Schmidt described the process as multi-step: the town board recommended the policy, state lawmakers must pass authorizing legislation, the governor must sign it, and then Clarkstown voters would get an up‑or‑down referendum. "That then gets sent back down to the town and the town is mandated to put out a vote to the public," he said.

On funding, Schmidt said the program is designed around a one‑time assessment on real‑estate transactions described in the podcast as "three‑quarters of a percent" (0.75 percent). He said exemptions would protect smaller transactions — the first $100,000 of improved property and the first $50,000 of vacant land — and that the town could not borrow against the account because the money would be placed in a legally restricted "lockbox." "Our estimates indicate about $5 million a year would be generated," Schmidt said, adding that the amount is an estimate based on transaction volumes.

Schmidt and Hman pointed to Warwick, a nearby town with a two‑decade preservation program, as the closest working example and said local officials and real‑estate leaders there attribute some home‑value gains to the program. "It's not just an investment in preserving our community," Schmidt said. "When enacted, voters are investing back in creating additional value for themselves and their neighbors."
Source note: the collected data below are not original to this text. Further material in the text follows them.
Relaxed structures: Fm-3m BaO(100) on P21/c Ba2TiO4(001)

6 cells of BaO(100) on 2 of Ba2TiO4(001), with [011] along [010]; the film is strained by +4.2% and −1.9% in the plane and −0.6% along its normal. The learned potential PET-MAD placed the film on the substrate, for up to three pairs of terminations. DFT then relaxed up to 6 Å on each side of the interface, with the rest of the substrate held and the rest of the film rigid, and the same atoms of each slab alone.

The interface (74 Ba, 106 O and 16 Ti atoms), relaxed in r2SCAN+rVV10:
196
Lattice="0 7.6536 0 -12.191 0 0 0 0 51.84" pbc="T T F"
Ba -12.12 3.525 6.664
Ba -6.025 3.525 6.664
O -7.677 1.701 7.072
O -1.581 1.701 7.072
O -10.683 1.336 7.184
O -4.588 1.336 7.184
O -9.591 3.996 7.682
O -3.496 3.996 7.682
O -6.742 5.918 7.749
O -0.647 5.918 7.749
Ti -9.234 2.198 7.804
Ti -3.138 2.198 7.804
Ba -9.338 6.546 7.874
Ba -3.242 6.546 7.874
Ba -6.311 1.068 9.34
Ba -0.216 1.068 9.34
O -12.187 3.618 9.345
O -6.091 3.618 9.345
Ti -6.415 5.392 9.431
Ti -0.319 5.392 9.431
O -9.06 1.499 9.501
O -2.964 1.499 9.501
O -11.006 6.275 9.999
O -4.91 6.275 9.999
O -7.853 5.856 10.462
O -1.757 5.856 10.462
Ba -9.692 3.822 10.727
Ba -3.596 3.822 10.727
Ba -9.459 0.004 11.8
Ba -3.363 0.004 11.8
O -11.251 2.032 11.921
O -5.156 2.032 11.921
O -8.1 2.486 12.426
O -2.005 2.486 12.426
Ti -6.568 1.687 13.013
Ti -0.472 1.687 13.013
Ba -6.735 5.032 13.087
Ba -0.639 5.032 13.087
O -10.148 5.209 13.108
O -4.052 5.209 13.108
O -6.846 7.57 13.169
O -0.75 7.57 13.169
O -9.563 0.083 14.59
O -3.468 0.083 14.59
O -6.261 2.444 14.651
O -0.166 2.444 14.651
Ba -9.674 2.622 14.672
Ba -3.579 2.622 14.672
Ti -9.841 5.966 14.746
Ti -3.746 5.966 14.746
O -8.309 5.168 15.332
O -2.213 5.168 15.332
O -11.253 5.622 15.837
O -5.158 5.622 15.837
Ba -6.951 7.65 15.959
Ba -0.855 7.65 15.959
Ba -6.724 3.823 17.039
Ba -0.628 3.823 17.039
O -8.517 1.795 17.161
O -2.421 1.795 17.161
O -11.461 1.341 17.665
O -5.365 1.341 17.665
Ti -9.928 2.139 18.252
Ti -3.833 2.139 18.252
O -7.413 6.271 18.347
O -1.317 6.271 18.347
Ba -10.095 6.448 18.326
Ba -4 6.448 18.326
O -10.206 3.91 18.408
O -4.111 3.91 18.408
O -6.828 3.744 19.829
O -0.733 3.744 19.829
Ba -6.939 1.205 19.911
Ba -0.844 1.205 19.911
O -9.622 1.383 19.89
O -3.527 1.383 19.89
Ti -7.106 5.514 19.985
Ti -1.011 5.514 19.985
O -11.67 6.312 20.572
O -5.574 6.312 20.572
O -8.518 5.859 21.076
O -2.423 5.859 21.076
Ba -10.311 3.83 21.198
Ba -4.216 3.83 21.198
Ba -10.079 0.014 22.292
Ba -4.004 0.022 22.253
O -11.96 1.969 22.347
O -5.763 2.188 22.645
O -8.763 2.484 22.932
O -2.626 2.58 23.07
Ti -7.268 1.618 23.522
Ti -1.112 1.658 23.533
O -4.592 5.346 23.454
O -7.396 7.481 23.467
Ba -7.418 4.93 23.582
O -1.606 7.567 23.626
Ba -1.208 5.004 23.705
O -10.646 5.343 23.654
Ba -4.451 2.74 25.057
O -9.982 0.191 25.162
O -7.065 2.129 25.233
O -0.63 2.213 25.189
Ti -4.428 5.948 25.162
Ti -10.45 6.111 25.314
Ba -10.225 2.719 25.361
O -4.381 0.112 25.486
O -2.95 5.182 25.841
O -8.999 5.207 25.953
O -5.834 5.194 25.968
O -12.069 5.788 26.089
Ba -7.265 7.358 26.278
Ba -1.762 7.582 26.32
Ba -0.465 4.631 28.395
Ba -4.395 4.866 28.535
O -10.396 2.989 28.623
Ba -8.464 4.953 28.616
Ba -4.274 1.081 28.849
O -2.394 2.944 28.817
O -2.022 6.86 28.771
O -6.426 6.99 28.768
Ba -12.043 0.942 28.895
O -6.06 2.962 28.96
O -9.992 7.032 28.98
Ba -8.265 1.317 29.065
O -4.259 1.046 31.441
O -0.094 1.099 31.409
Ba -2.222 2.993 31.423
O -8.33 4.866 31.44
O -4.246 4.97 31.412
Ba -6.282 6.803 31.448
Ba -2.197 6.757 31.406
O -8.321 1.129 31.544
Ba -10.387 3.064 31.512
Ba -6.223 3.082 31.528
O -0.211 4.858 31.458
Ba -10.325 6.735 31.514
Ba -8.301 1.086 34.216
Ba -4.237 1.086 34.216
Ba -0.173 1.086 34.216
O -10.332 2.999 34.216
O -6.269 2.999 34.216
O -2.205 2.999 34.216
Ba -8.301 4.913 34.216
Ba -4.237 4.913 34.216
Ba -0.173 4.913 34.216
O -10.332 6.826 34.216
O -6.269 6.826 34.216
O -2.205 6.826 34.216
O -8.301 1.086 36.958
O -4.237 1.086 36.958
O -0.173 1.086 36.958
Ba -10.332 2.999 36.958
Ba -6.269 2.999 36.958
Ba -2.205 2.999 36.958
O -8.301 4.913 36.958
O -4.237 4.913 36.958
O -0.173 4.913 36.958
Ba -10.332 6.826 36.958
Ba -6.269 6.826 36.958
Ba -2.205 6.826 36.958
Ba -8.301 1.086 39.699
Ba -4.237 1.086 39.699
Ba -0.173 1.086 39.699
O -10.332 2.999 39.699
O -6.269 2.999 39.699
O -2.205 2.999 39.699
Ba -8.301 4.913 39.699
Ba -4.237 4.913 39.699
Ba -0.173 4.913 39.699
O -10.332 6.826 39.699
O -6.269 6.826 39.699
O -2.205 6.826 39.699
O -8.311 1.092 42.516
O -4.247 1.092 42.516
O -0.184 1.092 42.516
Ba -10.33 3.005 42.456
Ba -6.266 3.005 42.456
Ba -2.202 3.005 42.456
O -8.311 4.919 42.516
O -4.247 4.919 42.516
O -0.184 4.919 42.516
Ba -10.33 6.832 42.456
Ba -6.266 6.832 42.456
Ba -2.202 6.832 42.456
O -10.339 2.992 45.027
O -6.275 2.992 45.027
O -2.211 2.992 45.027
O -10.339 6.819 45.027
O -6.275 6.819 45.027
O -2.211 6.819 45.027
Ba -8.303 1.086 45.155
Ba -4.239 1.086 45.155
Ba -0.175 1.086 45.155
Ba -8.303 4.913 45.155
Ba -4.239 4.913 45.155
Ba -0.175 4.913 45.155

The strained slab of Fm-3m BaO(100) alone (42 Ba and 42 O atoms), relaxed in r2SCAN+rVV10:
84
Lattice="0 7.6536 0 -12.191 0 0 0 0 30.24" pbc="T T F"
Ba -8.304 1.076 6.93
Ba -4.24 1.077 6.931
Ba -0.183 1.074 6.931
Ba -8.312 4.901 6.932
Ba -4.249 4.906 6.931
Ba -0.179 4.902 6.93
O -10.358 3.004 7.058
O -6.297 3.001 7.058
O -2.229 2.998 7.059
O -10.358 6.826 7.059
O -6.291 6.83 7.058
O -2.231 6.83 7.059
O -8.304 1.081 9.554
O -4.239 1.084 9.555
O -0.179 1.082 9.554
Ba -10.337 2.994 9.63
Ba -6.272 2.997 9.63
Ba -2.209 2.996 9.63
O -8.306 4.908 9.554
O -4.243 4.91 9.552
O -0.176 4.909 9.554
Ba -10.336 6.823 9.631
Ba -6.273 6.825 9.63
Ba -2.209 6.822 9.631
Ba -8.3 1.086 12.385
Ba -4.236 1.086 12.385
Ba -0.172 1.086 12.385
O -10.332 2.999 12.385
O -6.268 2.999 12.385
O -2.204 2.999 12.385
Ba -8.3 4.913 12.385
Ba -4.236 4.913 12.385
Ba -0.172 4.913 12.385
O -10.332 6.826 12.385
O -6.268 6.826 12.385
O -2.204 6.826 12.385
O -8.3 1.086 15.126
O -4.236 1.086 15.126
O -0.172 1.086 15.126
Ba -10.332 2.999 15.126
Ba -6.268 2.999 15.126
Ba -2.204 2.999 15.126
O -8.3 4.913 15.126
O -4.236 4.913 15.126
O -0.172 4.913 15.126
Ba -10.332 6.826 15.126
Ba -6.268 6.826 15.126
Ba -2.204 6.826 15.126
Ba -8.3 1.086 17.867
Ba -4.236 1.086 17.867
Ba -0.172 1.086 17.867
O -10.332 2.999 17.867
O -6.268 2.999 17.867
O -2.204 2.999 17.867
Ba -8.3 4.913 17.867
Ba -4.236 4.913 17.867
Ba -0.172 4.913 17.867
O -10.332 6.826 17.867
O -6.268 6.826 17.867
O -2.204 6.826 17.867
Ba -10.329 3.005 20.625
Ba -6.265 3.005 20.625
Ba -2.202 3.005 20.625
Ba -10.329 6.832 20.625
Ba -6.265 6.832 20.625
Ba -2.202 6.832 20.625
O -8.31 1.092 20.684
O -4.247 1.092 20.684
O -0.183 1.092 20.684
O -8.31 4.919 20.684
O -4.247 4.919 20.684
O -0.183 4.919 20.684
O -10.338 2.992 23.195
O -6.274 2.992 23.195
O -2.21 2.992 23.195
O -10.338 6.819 23.195
O -6.274 6.819 23.195
O -2.21 6.819 23.195
Ba -8.302 1.086 23.324
Ba -4.238 1.086 23.324
Ba -0.174 1.086 23.324
Ba -8.302 4.913 23.324
Ba -4.238 4.913 23.324
Ba -0.174 4.913 23.324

The podcast also covered the local administration of the program: a greenway commission would identify and prioritize properties and the town board would administer the fund and act on the commission’s recommendations. Schmidt said the commission would set funding milestones so that priorities could be purchased once the fund reached target thresholds.

Listeners were urged to show support now by signing a town petition and sharing it on social media to signal to state lawmakers and the governor that residents want the option of a local referendum. Schmidt said the petition already had "hundreds and hundreds" of signatures and stressed that the timing of any referendum depends on state lawmakers.

The episode closed with the hosts noting related local work, including a recently adopted natural‑capital accounting resolution the town plans to use to value its open spaces in budgeting. Schmidt framed the preservation act as a generational tool, saying the legislation (described in the podcast as carrying a 20‑year term with possible extensions) would allow properties acquired for conservation to remain protected "in perpetuity."